On 3/8/19 3:57 PM, Russell O'Connor wrote:
> On Thu, Mar 7, 2019 at 2:50 PM Matt Corallo <lf-lists@mattcorallo.com 
> <mailto:lf-lists@mattcorallo.com>> wrote:
> It's very easy to construct a practical script using OP_CODESEPARATOR.
> 
> IF <2> <ALICEPUBKEY> <BOBPUBKEY> <2> CHECKMULTISIGVERIFY ELSE 
> CODESEPARATOR <ALICEPUBKEY> CHECKSIGVERFY ENDIF
> 
> Now when someone hands Alice, the CFO of XYZ corp., some transaction, 
> she has the option of either signing it unilaterally herself, or 
> creating a partial signature such that the transaction additionally 
> needs Bob, the CEOs signature as well, and Alice's choice is committed 
> to the blockchain for auditing purposes later.
> 
> Now, there are many things you might object about this scheme, but my 
> point is that (A) regardless of what you think about this scheme, it, or 
> similar schemes, may have been devised by users, and (B) users may have 
> already committed funds to such schemes, and due to P2SH you cannot know 
> that this is not the case.

The common way to set that up is to have a separate key, but, ok, fair 
enough. That said, the argument that "it may be hidden by P2SH!" isn't 
sufficient here. It has to *both* be hidden by P2SH and have never been 
spent from (either on mainnet or testnet) or be lock-timed a year in the 
future. I'm seriously skeptical that someone is using a highly esoteric 
scheme and has just been pouring money into it without ever having 
tested it or having withdrawn any money from it whatsoever. This is just 
a weird argument.


> Please don't strawman my position.  I am not suggesting we don't fix a 
> vulnerability in Bitcoin.  I am suggesting we find another way.  One 
> that limits the of risk destroying other people's money.
> 
> Here is a more concrete proposal:  No matter how bad OP_CODESEPARATOR 
> is, it cannot be worse than instead including another input that spends 
> another identically sized UTXO.  So how about we soft-fork in a rule 
> that says that an input's weight is increased by an amount equal to the 
> number of OP_CODESEPARATORs executed times the sum of weight of the UTXO 
> being spent and 40 bytes, the weight of a stripped input. The risk of 
> destroying other people's money is limited and AFAIU it would completely 
> address the vulnerabilities caused by OP_CODESEPARATOR.

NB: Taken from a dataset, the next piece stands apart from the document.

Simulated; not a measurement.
{"formula": "Y2BiIrO8", "space_group": "Cmmm", "property": "relaxed structure and formation energy", "method": {"name": "r²SCAN", "program": "dft", "known_error": "On oxides and halides in our tests, it missed measured formation enthalpies by 0.07 eV per atom and volumes by 1% on average. Its competing phases and elements may have used any of our builds. Put on one zero, their energies agreed within 0.13 meV per atom in nine of ten, but about one magnetic run in fifty ended in another state."}, "notes": ["A learned potential took the relaxation's first steps, and DFT finished it. No distortion of lower symmetry was looked for, except any that an order of spins or orbitals brings, so the crystal may be unstable against one.", "The values with spin–orbit coupling rest on a further run, with no atom moved and the spins started along c. All the others leave it out. In our tests on four compounds of Pb, formation energies lay 0.12 eV per atom below measured enthalpies on average without the coupling, and 0.03 below with it.", "The hull is built from a list of measured and predicted phases of these elements, in the same method. Most of those were relaxed by a learned potential and then loosely by DFT, which in a few left the potential's cell as it was.", "In our tests the cohesive energies of 22 transition metals missed by 0.4 eV per atom on average, and a compound carries its elements' errors in proportion.", "Without spin–orbit coupling, which lowers free atoms of Tl, Pb, Bi and Po, the cohesive energy is too high.", "A label such as O1 counts that element's sites, in the structure's order.", "Our list of phases has no other structure of this formula, so none was compared.", "Its gap is called direct or indirect in the zone of the magnetic cell, which is twice as large as the crystal's primitive cell and folds its bands.", "The magnetic orders were compared without spin–orbit coupling, which is strong on Ir, and can change which is lowest.", "r²SCAN can choose the wrong magnetic order, or give one to a crystal that really has none."], "caution": "Some of these results are doubtful; see the notes after them.", "values": {"formation_energy_eV_per_atom": -2.126, "energy_above_hull_meV_per_atom": 39, "cohesive_energy_eV_per_atom": 5.49, "band_gap_eV": 1.04, "gap_is_direct": false, "least_direct_gap_eV": 1.11, "density_g_per_cm3": 7.15, "volume_Å3_per_atom": 13.68, "magnetic_order": "antiferromagnetic", "kind_of_order_is_decided_in_this_method": true, "net_moment_μB_per_formula_unit": 0.0, "formation_energy_with_spin_orbit_eV_per_atom": -2.095, "band_gap_with_spin_orbit_eV": 0.98, "dimensions_of_bonding": 3, "is_polar": false, "nearest_neighbours_Å": {"Ir–O": 1.9, "Bi–O": 2.09, "Y–O": 2.19}, "neighbours": {"Y": "6 O (2 at 2.19, 2 at 2.26 and 2 at 2.29 Å) [YO₆ octahedron, angles 78 to 97°]", "Bi": "6 O (2 at 2.09 and 4 at 2.21 Å) [BiO₆ octahedron, angles 71 to 109°]", "Ir": "6 O (2 at 1.90 and 4 at 1.99 Å) [IrO₆ octahedron, angles 80 to 100°]", "O1": "1 Bi at 2.09 Å and 2 Y at 2.19 Å", "O2": "1 Ir at 1.90 Å and 2 Y at 2.26 Å", "O3": "1 Ir at 1.99 Å, 1 Bi at 2.21 Å and 1 Y at 2.29 Å"}, "shortest_distances_of_other_pairs_Å": {"Y–Y": 3.26, "Bi–Ir": 3.33, "Y–Ir": 3.83, "Y–Bi": 3.86}, "lowest_mixture_of_other_formulas": [{"formula": "Y3BiO7", "space_group": "P-1", "share_of_atoms": 0.611, "formation_energy_eV_per_atom": -2.997, "structure_is_by_analogy": true}, {"formula": "IrO2", "space_group": "P4_2/mnm", "share_of_atoms": 0.167, "formation_energy_eV_per_atom": -0.949, "structure_is_from": "the Materials Project"}, {"formula": "Bi3Ir3O11", "space_group": "Pn-3", "share_of_atoms": 0.157, "formation_energy_eV_per_atom": -1.102, "structure_is_from": "the Materials Project"}, {"formula": "O2", "space_group": "C2/m", "share_of_atoms": 0.065, "formation_energy_eV_per_atom": -0.028, "structure_is_from": "the Materials Project"}], "energy_above_that_mixture_meV_per_atom": 39}, "structure": {"cell": {"a": 6.93, "b": 7.125, "c": 6.652}, "sites": [["Y", "4k", 0, 0, 0.2552], ["Bi", "2b", 0.5, 0, 0], ["Ir", "2c", 0.5, 0, 0.5], ["O", "4g", 0.1991, 0, 0], ["O", "4h", 0.2258, 0, 0.5], ["O", "8n", 0, 0.3209, 0.2705]], "relaxed_in": "r²SCAN", "before_relaxation": {"source": "a calculated one from the Alexandria database", "space_group": "Cmmm", "cell": {"a": 7.027, "b": 7.22, "c": 6.745}, "sites": [["Y", "4k", 0, 0, 0.2553], ["Bi", "2b", 0.5, 0, 0], ["Ir", "2c", 0.5, 0, 0.5], ["O", "4g", 0.1952, 0, 0], ["O", "4h", 0.225, 0, 0.5], ["O", "8n", 0, 0.3202, 0.2758]]}}, "notes_on_the_results": {"notes": ["Through its 6 O, Y shares edges with 2 Y, and corners with 4 Bi and 4 Ir. Through its 6 O, Bi shares edges with 2 Ir, and corners with 8 Y. Through its 6 O, Ir shares edges with 2 Bi, and corners with 8 Y.", "The formation energy is relative to hcp Y (ferromagnetic in r²SCAN, unlike the real metal; the moments lower that metal by about 40 meV per Y atom), rhombohedral Bi, fcc Ir and O₂ molecules.", "Without a U, the gap in r²SCAN of a compound with moments on an open d shell can be several times too narrow."]}, "run_times": {"relaxation_and_ground_state": ["The learned potential PET-MAD, first guess at the structure, which DFT may not use (12 atoms): 12 s on 4 vCPUs (Intel Xeon).", "r²SCAN single point, 7 runs: from 11 s (12 atoms, 108 k-points, light settings) to 35 s (12 atoms, 256 k-points, spin-polarised) on 4 vCPUs (AMD EPYC), summing to 2.3 min.", "r²SCAN single point, 5 runs (24 atoms, spin-polarised): from 9 s (72 k-points, light settings) to 15 s (128 k-points) on 16 vCPUs (AMD EPYC), summing to 64 s.", "r²SCAN relaxation (12 atoms, 108 k-points, spin-polarised, 6 steps): 13 s on 16 vCPUs (AMD EPYC).", "r²SCAN single point with band energies, 4 runs (24 atoms, spin-polarised): from 11 s (16 k-points, bands at 13 k-points) to 30 s (128 k-points, bands at 58 k-points) on 16 vCPUs (AMD EPYC), summing to 72 s.", "r²SCAN+SOC single point with band energies (24 atoms, 16 k-points, bands at 13 k-points): 70 s on 16 vCPUs (AMD EPYC).", "Together these used 68 vCPU-minutes."]}}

You're already arguing that someone has such an esoteric use of script, 
suggesting they aren't *also* creating pre-signed, long-locktimed 
transactions with many inputs isn't much of a further stretch 
(especially since this may result in the fee being non-standardly low if 
you artificially increase its weight).

Note that "just limit number of OP_CODESEPARATOR calls" results in a ton 
of complexity and reduces the simple analysis that fees (almost) have 
today vs just removing it allows us to also remove a ton of code.

Further note that if you don't remove it getting the efficiency wins 
right is even harder because instead of being able to cache sighashes 
you now have to (at a minimum) wipe the cache between each 
OP_CODESEPARATOR call, which results in a ton of additional 
implementation complexity.

> 
>      > I suggest an alternative whereby the execution of OP_CODESEPARATOR
>      > increases the transactions weight suitably as to temper the
>      > vulnerability caused by it.  Alternatively there could be some
>     sort of
>      > limit (maybe 1) on the maximum number of OP_CODESEPARATORs
>     allowed to be
>      > executed per script, but that would require an argument as to why
>      > exceeding that limit isn't reasonable.
> 
>     You could equally argue, however, that any such limit could render some
>     moderately-large transaction unspendable, so I'm somewhat skeptical of
>     this argument. Note that OP_CODESEPARATOR is non-standard, so getting
>     them mined is rather difficult in any case.
> 
> 
> I already know of people who's funds are tied up due to in other changes 
> to Bitcoin Core's default relay policy.  Non-standardness is not an 
> excuse to take other people's tied up funds and destroy them permanently.

Huh?! The whole point of non-standardness in this context is to (a) make 
soft-forking something out safer by derisking miners not upgrading right 
away and (b) signal something that may be a candidate for soft-forking 
out so that we get feedback. Who is getting things disabled who isn't 
bothering to *tell* people that their use-case is being hurt?!